» **Task description**
Using the reader comments on the communicator project below, answer these questions in short form.
1. What was glued over the carbon pads to make the onboard buttons the volume buttons?
2. What kind of wire was surface soldered onto the contacts of the bluetooth headset?
3. Which programmer sells for $22 as a kit, and at which site?

» **Source extract**

━━━━━━━━

Awesome job. Should only be a matter of time before your showing us how to make our own Holladeck.
Holla!
Cool beans!
Fantastic job on the project. I was surprised to see all of that fit into the tiny communicator!
AAAHHHH! I did this project a year ago a different way that integrated a headset and the toys actual internal circuit, given; mine works more like a flip phone, this drives me nuts!
i just did some circuit bending to integrate the flip sound from the chip, i too made the onboard buttons the volume buttons (by gluing computer reset buttons over the carbon pads) and did insane surface soldering of thin gauge phone wire onto the contacts of the bluetooth headset! I HAVE to give your method a try now because mine operates as a flip and i’d rather have an outloud. although i have to say, i prefer that mine being rechargeable as it is wont cause me to have to remove that back cover often. I dont know a thing about programming but now I’m apt to learn!
Is there any alternative or some other way to get the board pre-programmed or some cheaper way to get a MKII Programmer? $159.00 dollars and then some for all the extra components is a little expensive.
The AVRISP mkII programmer retails for about $35 at digikey.com. Less expensive alternatives are available, like the USBTinyISP which sells for $22 (as a kit) at adafruit.com.

━━━━━━━━

» **Supplied material**
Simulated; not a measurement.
{"formula": "K4Mg3Cl10", "space_group": "I4/mmm", "property": "refractive index and optical absorption", "method": {"name": "r²SCAN+rVV10 by independent particles, moved to HSE06's gap, without excitons, local fields, phonons or spin–orbit coupling", "program": "dft", "known_error": "In our tests on 54 crystals with direct gaps over 1.2 eV, it missed the refractive index measured below the gap by 3% on average, while Abbe numbers were about a quarter too high, and absorption near the edge was often only half the measured."}, "notes": ["The onsets rest on HSE06's gap, which is too narrow in such halides, and leave out excitons, which lower a real edge and so take back part of that error. In our tests on five, that gap lay from 1.5 eV under the measured edge of absorption to 0.3 above it.", "The remaining notes are on the crystal's structure and ground state.", "The gap of a halide in r²SCAN+rVV10 is typically 25 to 35% too narrow, by our tests."], "values": {"refractive_index_at_long_wavelengths": 1.65, "electronic_permittivity": 2.71, "refractive_index_at_589_nm": 1.66, "birefringence_at_long_wavelengths": 0.0, "birefringence_at_589_nm": 0.0, "abbe_number": 51, "onset_of_direct_absorption_at_1_per_μm_eV": 6.55, "onset_above_band_gap_eV": 0.43, "onset_of_direct_absorption_at_10_per_μm_eV": 7.47, "direct_absorption_at_589_nm_per_μm": 0, "efficiency_of_an_ideal_solar_cell_0.5_μm_thick_by_direct_absorption_percent": 0.0}, "structure": {"cell": {"a": 4.926, "c": 35.095}, "sites": [["K", "4e", 0, 0, 0.2992], ["K", "4e", 0, 0, 0.4312], ["Mg", "2a", 0, 0, 0], ["Mg", "4e", 0, 0, 0.1423], ["Cl", "4c", 0, 0.5, 0], ["Cl", "4e", 0, 0, 0.0704], ["Cl", "4e", 0, 0, 0.212], ["Cl", "8g", 0, 0.5, 0.1392]], "relaxed_in": "r²SCAN+rVV10", "starting_structure": "a calculated one from the Alexandria database"}, "ground_state": {"method": "r²SCAN+rVV10", "program": "dft", "energy_above_hull_meV_per_atom": 18, "magnetic_order": "none"}, "notes_on_the_results": {"notes": ["Every transition is moved up by 0.60 eV, which makes the least direct gap 6.53 eV, as in HSE06. The band gap in HSE06 is 6.12 eV, and without phonons nothing is absorbed between the two.", "The transition across r²SCAN+rVV10's least direct gap, at Γ, is allowed: its Kane energy 2|p|²/m is 4.39 eV, as a mean over polarisations (6.6 across c and 0.00 along c). That is summed over the 2 transitions within about 0.03 eV of the lowest. Another strong transition lies only 0.04 eV higher, and isn't counted.", "The polarisations' onsets lie close together: their spread, from where one reaches 1 per μm to where all do, is 0.03 eV.", "Up to 14 eV, the mean ε₂, smoothed by 0.1 eV, has a peak of 5.6 at 9.9 eV."]}, "run_times": {"this_property": ["HSE06 single point with band energies (17 atoms, 25 k-points, bands at 4 k-points): 17 s on 16 vCPUs (AMD EPYC).", "r²SCAN+rVV10 single point with independent-particle optics (17 atoms, 49 k-points, 152 bands, k·p interpolation between the k-points): 65 s on 4 vCPUs (AMD EPYC).", "r²SCAN+rVV10 single point with independent-particle optics (17 atoms, 49 k-points, 1 k-point for the optics, 49 empty bands): 33 s on 4 vCPUs (AMD EPYC).", "Together these used 11 vCPU-minutes."]}}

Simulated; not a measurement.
{"formula": "Li2HfF6", "space_group": "P-31m", "property": "band gap under pressure", "method": {"name": "r²SCAN, from cells of slightly less and more volume with the shape and atoms relaxed, at 0 K", "program": "dft", "known_error": "In our tests of r²SCAN on nine mostly stiff crystals without moments, the gap's dE/d ln V was on average 1.0 eV from the measured one and its dE/dP 7 meV per GPa, though a soft crystal's error per GPa can be many times that."}, "notes": ["The slopes leave out spin–orbit coupling, which can change them.", "The remaining notes are on the crystal's structure and ground state.", "The gap of a halide in r²SCAN is typically 25 to 35% too narrow, by our tests."], "caution": "Some of these results are doubtful; see the notes after them.", "structure": {"cell": {"a": 4.942, "c": 4.62}, "sites": [["Li", "2c", "1/3", "2/3", 0], ["Hf", "1b", 0, 0, 0.5], ["F", "6k", 0.3293, 0, 0.2442]], "relaxed_in": "r²SCAN", "starting_structure": "a measured one from the Crystallography Open Database"}, "values": {"gap_slope_with_pressure_meV_per_GPa": 9.0, "gap_slope_with_log_volume_eV": -0.6, "least_direct_gap_slope_with_log_volume_eV": -0.68, "hydrostatic_bulk_modulus_GPa": 66.4}, "ground_state": {"method": "r²SCAN", "program": "dft", "energy_above_hull_meV_per_atom": 0, "band_gap_eV": 8.3, "band_gap_with_spin_orbit_eV": 8.22, "magnetic_order": "none"}, "notes_on_the_results": {"notes": ["With 2% less and more volume (steps of 0.02 in ln V), and the shape and atoms relaxed, the pressure changes by +1.41 and −1.25 GPa, which is a bulk modulus of 66.4 GPa. Each 1% of volume changes a by 0.39% and c by 0.22%.", "The r²SCAN gap changes by +13 meV when squeezed and by −10 meV when stretched, so dE/d ln V is −0.60 eV and dE/dP is 9.0 meV per GPa.", "The least direct gap changes by +15 meV when squeezed and by −12 meV when stretched, so its dE/d ln V is −0.68 eV and its dE/dP is 10.2 meV per GPa.", "A slope of under 1 eV in the volume is within the method's error, so even its sign is unsure.", "The remaining notes are on the crystal's structure and ground state.", "Learned potentials relaxed some other structures of this formula and put them higher, and DFT didn't calculate them, so one may still be lower."]}, "run_times": {"this_property": ["r²SCAN relaxation in a fixed cell, 5 runs (9 atoms, 8×8×8 k-mesh): from 6 s (1 step) to 9 s (3 steps) on 16 vCPUs (AMD EPYC), summing to 39 s.", "r²SCAN single point with band energies, 3 runs (9 atoms, 5×5×5 k-mesh, bands at 49 k-points): 9 to 10 s each on 4 vCPUs (AMD EPYC), summing to 28 s.", "Together these used 12 vCPU-minutes."]}}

━━━━━━━━

» **Response**
1. Computer reset buttons.
2. Thin gauge phone wire.
3. The USBTinyISP, at adafruit.com.